A worldwide food crisis that sent wheat, corn and rice prices to records and sparked riots earlier this year may be over after farmers boosted planting, a top official in India’s food ministry said.

“I don’t think there’s a crisis now,” said T. Nanda Kumar, the country’s food secretary, who is responsible for formulating food security policy in the world’s second-most populous nation. “Food will be available.”

Farmers from Australia to China have increased planting of wheat, corn, rice and soybeans, helping stockpiles gain from 30-year lows.

An end to the crisis may help countries including India and Egypt ease trade barriers and cool inflation that threatened to stoke social unrest.

The global production outlook for wheat and soybeans is “very good,” while rice is still expensive, Kumar said in an interview in New Delhi August 18.

“Rice is softening, but I don’t think it has softened adequately.”

Still, grain prices will remain higher than the average of the past five years even as production improves, he said.

Soaring food and energy prices increased the number of hungry people by about 50 million last year, according to the United Nations’ Food and Agriculture Organization.

The food shortage spurred strikes in Argentina, riots in Cameroon, Burkina Faso, Morocco and Ivory Coast, and a crackdown on illicit exports in Pakistan and the Philippines.

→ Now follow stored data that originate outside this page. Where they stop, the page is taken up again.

Neural-network predictions.

1. CaZnOSe (Pca2₁), fluorine atom occupying an oxygen lattice site: ML-HSE06 (remark: further charges may be stable) (+/0) charge transition level above the VBM 3.1 eV
2. Bi₁₂SiSe₂₀ (I23), arsenic atom occupying a silicon lattice site: ML-DD-RSH-CAM (remark: further charges may be stable) (+/0) charge transition level above the VBM 1.2 eV
3. Er₂Al₃N₅ (Pmn2₁), nitrogen self-interstitial: ML-HSE06 (remark: further charges may be stable; 4f levels left out) (+/0) charge transition level above the VBM 0.8 eV
4. CsTlCaO₃ (Cmcm), strontium atom occupying a cesium lattice site: ML-r2SCAN with HSE06 band edges (remark: further charges may be stable) (+/0) charge transition level above the VBM 2.5 eV
5. BaSe (Fm3̄m), lanthanum atom occupying a barium lattice site: ML-r2SCAN+rVV10 with HSE06 band edges (remark: further charges may be stable) (+/0) charge transition level above the VBM 2.8 eV
6. ordered Sr₀.₅Ca₀.₅As₂O₆ (Amm2), chlorine atom occupying an oxygen lattice site: ML-DD-RSH-CAM (remark: further charges may be stable) (+/0) charge transition level above the VBM 5.0 eV
7. Suzuki phase Na₆CdCl₈, lithium interstitial defect: ML-r2SCAN with HSE06 band edges (remark: further charges may be stable) (+/0) charge transition level above the VBM 4.6 eV
8. LiMgO (I4/mmm), zinc atom occupying a lithium lattice site: ML-r2SCAN with HSE06 band edges (remark: further charges may be stable) (+/0) charge transition level above the VBM 1.0 eV
9. AgSbSe₂ (Cc), silver self-interstitial: ML-r2SCAN with HSE06 band edges (remark: further charges may be stable) (+/0) charge transition level above the VBM 1.1 eV
10. La5O2NSe4 (C2/m), F on Se's site: ML-r2SCAN with HSE06 band edges (remark: further charges may be stable) (+/0) charge transition level above the VBM 2.2 eV
11. Th7ZnSi11C18 (P1), C vacancy: ML-r2SCAN with HSE06 band edges (remark: further charges may be stable) (+/0) charge transition level above the VBM 0.5 eV
12. AlP (P63mc), S on P's site: ML-r2SCAN with HSE06 band edges (remark: further charges may be stable) (+/0) charge transition level above the VBM 2.5 eV
13. Ca₇BeTe₈ (F4̄3m), antisite tellurium on the beryllium sublattice: ML-r2SCAN+rVV10 with HSE06 band edges (remark: further charges may be stable) (+/0) charge transition level above the VBM 0.6 eV
14. Al₄TiO₈ (C2/m), antisite titanium on the aluminum sublattice: ML-HSE06 (remark: further charges may be stable) (+/0) charge transition level above the VBM 3.4 eV
15. Nd2Te2S (R-3m), Te on Nd's site: ML-r2SCAN+rVV10 with HSE06 band edges (remark: further charges may be stable; 4f levels left out) (+/0) charge transition level above the VBM 0.6 eV
16. RbAgSe₄ (P2₁2₁2₁), fluorine atom occupying a selenium lattice site: ML-r2SCAN+rVV10 with HSE06 band edges (remark: further charges may be stable) (+/0) charge transition level above the VBM 0.5 eV
17. BaMg₂Bi₂ (P3̄m1), iron atom occupying a magnesium lattice site: ML-r2SCAN+rVV10 with HSE06 band edges (remark: further charges may be stable) (+/0) charge transition level above the VBM 0.1 eV
18. Li₂ZnSnS₄ (I4̄), antisite zinc on the lithium sublattice: ML-HSE06 (remark: further charges may be stable) (+/0) charge transition level above the VBM 3.0 eV
19. MgWO₄ (P2/c), magnesium self-interstitial: ML-r2SCAN with HSE06 band edges (remark: further charges may be stable) (+/0) charge transition level above the VBM 4.2 eV
20. Al2O3 (R-3c), Y on Al's site: ML-PBE0 (remark: further charges may be stable) (+/0) charge transition level above the VBM 1.1 eV
21. ScPSe3S (P-1), F on S's site: ML-DD-RSH-CAM (remark: further charges may be stable) (+/0) charge transition level above the VBM 0.9 eV
22. Lu₆SO₁₂ (R3̄), fluorine atom occupying an oxygen lattice site: ML-HSE06 (remark: further charges may be stable) (+/0) charge transition level above the VBM 3.5 eV
23. Ba3W3Se8S4 (P21/c), interstitial W: ML-HSE06 (remark: further charges may be stable) (+/0) charge transition level above the VBM 1.3 eV
24. K₂TiAs₂ (Ibam), hafnium atom occupying an arsenic lattice site: ML-r2SCAN with HSE06 band edges (remark: further charges may be stable) (+/0) charge transition level above the VBM 0.5 eV
25. In₄S₃ (P2₁3), antimony atom occupying a sulfur lattice site: ML-HSE06 (remark: further charges may be stable) (+/0) charge transition level above the VBM 0.3 eV
26. BeAl₂Se₄ (Fd3̄m), selenium vacancy: ML-DD-RSH-CAM (remark: further charges may be stable) (+/0) charge transition level above the VBM 2.0 eV
27. As2TeSe2 (Pnma), interstitial Te: ML-r2SCAN+rVV10 with HSE06 band edges (remark: further charges may be stable) (+/0) charge transition level above the VBM 0.4 eV
28. ordered BaHg₀.₅Cd₀.₅Se₂ (I4̄2m), samarium atom occupying a cadmium lattice site: ML-DD-RSH-CAM (remark: further charges may be stable; 4f levels left out) (+/0) charge transition level above the VBM 2.2 eV
29. Ca₃V₂O₈ (R3̄m), hydrogen interstitial defect: ML-DD-RSH-CAM (remark: further charges may be stable) (+/0) charge transition level above the VBM 3.6 eV
30. In₄Ge₃O₁₂ (P1̄), oxygen vacancy: ML-r2SCAN with HSE06 band edges (remark: further charges may be stable) (+/0) charge transition level above the VBM 3.1 eV
31. PtSn₃O₈ (P2/m), chlorine atom occupying an oxygen lattice site: ML-r2SCAN with HSE06 band edges (remark: further charges may be stable) (+/0) charge transition level above the VBM 2.1 eV
32. InGa₂Te₃ (C2/m), fluorine atom occupying a tellurium lattice site: ML-r2SCAN+rVV10 with HSE06 band edges (remark: further charges may be stable) (+/0) charge transition level above the VBM 0.6 eV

a-HfSiO4 with a crystalline ZrTiN2 metal gate, with 7 O/nm² at the interface | ML-r2SCAN meta-GGA (remark: a learned potential made the glass; this method failed a lab check) | effective work function 5.13 eV
a-Al2O3 with a GaZr metal gate, with 4.5 O/nm² at the interface | ML-r2SCAN meta-GGA (remark: a learned potential made the glass; this method failed a lab check) | effective work function 4.05 eV
a-HfO2 with a Re3Si metal gate | ML-r2SCAN meta-GGA (remark: a learned potential made the glass; this method failed a lab check) | effective work function 4.14 eV
a-ZrO2 with a crystalline Os3Tc metal gate, with 2 O/nm² at the interface | ML-r2SCAN meta-GGA (remark: a learned potential made the glass; this method failed a lab check) | effective work function 4.63 eV
IrTa on amorphous SiO2 | ML-r2SCAN meta-GGA (remark: a learned potential made the glass; this method failed a lab check) | effective work function 4.18 eV
crystalline Mo3PbC4 on amorphous HfSiO4 | ML-r2SCAN meta-GGA (remark: a learned potential made the glass; this method failed a lab check) | effective work function 4.44 eV
Mo3Rh on amorphous HfSiO4 | ML-r2SCAN meta-GGA (remark: a learned potential made the glass; this method failed a lab check) | effective work function 4.29 eV
Ru3W on amorphous ZrO2 with 2 O/nm² between them | ML-r2SCAN meta-GGA (remark: a learned potential made the glass; this method failed a lab check) | effective work function 4.44 eV
a-ZrO2 with a largely disordered TcPb metal gate | ML-r2SCAN meta-GGA (remark: a learned potential made the glass; this method failed a lab check) | effective work function 4.13 eV
a-Al2O3 with a GaZn metal gate | ML-r2SCAN meta-GGA (remark: a learned potential made the glass; this method failed a lab check) | effective work function 3.88 eV
a-SiO2 with a Bi3Ba metal gate | ML-r2SCAN meta-GGA (remark: a learned potential made the glass; this method failed a lab check) | effective work function 3.18 eV
a-SiO2 with a La3Ir metal gate | ML-r2SCAN meta-GGA (remark: a learned potential made the glass; this method failed a lab check) | effective work function 3.02 eV
crystalline HfN on amorphous SiO2 | ML-r2SCAN meta-GGA (remark: a learned potential made the glass; this method failed a lab check) | effective work function 4.72 eV
a-HfO2 with a Ti3Hf metal gate, with 4.5 O/nm² at the interface | ML-r2SCAN meta-GGA (remark: a learned potential made the glass; this method failed a lab check) | effective work function 3.57 eV
a-HfSiO4 with a Ru3Ta metal gate | ML-r2SCAN meta-GGA (remark: a learned potential made the glass; this method failed a lab check) | effective work function 4.44 eV
a-SiO2 with a Ru3Ni metal gate | ML-r2SCAN meta-GGA (remark: a learned potential made the glass; this method failed a lab check) | effective work function 4.41 eV
a-HfO2 with a ReTi metal gate, with 7 O/nm² at the interface | ML-r2SCAN meta-GGA (remark: a learned potential made the glass; this method failed a lab check) | effective work function 4.02 eV
largely disordered Al3Mg on amorphous ZrO2 | ML-r2SCAN meta-GGA (remark: a learned potential made the glass; this method failed a lab check) | effective work function 3.55 eV
a-HfSiO4 with a CoTc metal gate | ML-r2SCAN meta-GGA (remark: a learned potential made the glass; this method failed a lab check) | effective work function 4.46 eV
PtTa on amorphous ZrO2 | ML-r2SCAN meta-GGA (remark: a learned potential made the glass; this method failed a lab check) | effective work function 4.14 eV
crystalline Ti3WC4 on amorphous ZrO2 with 4.5 O/nm² between them | ML-r2SCAN meta-GGA (remark: a learned potential made the glass; this method failed a lab check) | effective work function 3.74 eV
a-HfSiO4 with an In3Pt metal gate | ML-r2SCAN meta-GGA (remark: a learned potential made the glass; this method failed a lab check) | effective work function 4.23 eV
a-ZrO2 with an Au3Ag metal gate | ML-r2SCAN meta-GGA (remark: a learned potential made the glass; this method failed a lab check) | effective work function 4.54 eV
PtSc on amorphous HfO2 | ML-r2SCAN meta-GGA (remark: a learned potential made the glass; this method failed a lab check) | effective work function 3.55 eV
a-HfO2 with a HfMn metal gate | ML-r2SCAN meta-GGA (remark: a learned potential made the glass; this method failed a lab check) | effective work function 3.55 eV
a-HfO2 with a GaPb metal gate, with 7 O/nm² at the interface | ML-r2SCAN meta-GGA (remark: a learned potential made the glass; this method failed a lab check) | effective work function 4.62 eV
a-HfSiO4 with a crystalline Nb3Ca metal gate, with 4.5 O/nm² at the interface | ML-r2SCAN meta-GGA (remark: a learned potential made the glass; this method failed a lab check) | effective work function 3.75 eV
Ni3Ti on amorphous HfSiO4 | ML-r2SCAN meta-GGA (remark: a learned potential made the glass; this method failed a lab check) | effective work function 4.31 eV
a-HfO2 with a crystalline TaZrC2 metal gate | ML-r2SCAN meta-GGA (remark: a learned potential made the glass; this method failed a lab check) | effective work function 3.91 eV
a-SiO2 with a ScLu metal gate | ML-r2SCAN meta-GGA (remark: a learned potential made the glass; this method failed a lab check) | effective work function 3.29 eV
a-HfO2 with a crystalline VC metal gate | ML-r2SCAN meta-GGA (remark: a learned potential made the glass; this method failed a lab check) | effective work function 4.51 eV
a-HfO2 with an AlHf metal gate | ML-r2SCAN meta-GGA (remark: a learned potential made the glass; this method failed a lab check) | effective work function 3.56 eV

The UBS Bloomberg Constant Maturity Commodity Index of 26 raw materials more than tripled in the past six years as global demand led by China outpaced supplies of crops and metals.

Price drop

Commodity prices slumped since July 3 as the dollar gained 6.8 percent against a gauge of six

major currencies in the past month and crude oil fell 22 percent from its record reducing the attraction of bio-fuels made from grains and sugar cane.

Rice has tumbled 29 percent from its record, while wheat and corn have dropped 35 percent and 26 percent from their peaks.

India, the second-biggest producer of rice and wheat, may need a second “green revolution” to meet food demand driven by rising incomes among its 1.1 billion people, Kumar said.

Monkombu Sambasivan Swaminathan, the 83-year-old agriculture scientist who spearheaded India’s first “green revolution” in the 1960s that made the country self-sufficient in food, has said the solution to higher farm output lies in providing better remuneration to growers.

“You may call it by any name, what we need is more food,” said Kumar.

India needs to increase its wheat and rice production by 3.5 million tons every year to meet its growing demand and cover emergencies, he said.

Supply shortfall

Supplies of farm products have not kept pace with demand from consumers who have become richer in the past five years as India’s economy registered the fastest economic expansion in its 60 years since independence.

The economy averaged 8.7 percent growth since 2003, the fastest pace after China among the world’s biggest economies.

“We’re trying to increase productivity in some areas by at least 50 percent,” using water management, seeds and fertilizers, Kumar said.

Production of grains such as rice, wheat and lentils has increased just 10 percent since 2000.

Food grain harvests rose to a record 230.7 million tons in the year ended June 30 from 209.8 million tons in 2000, according to the farm ministry.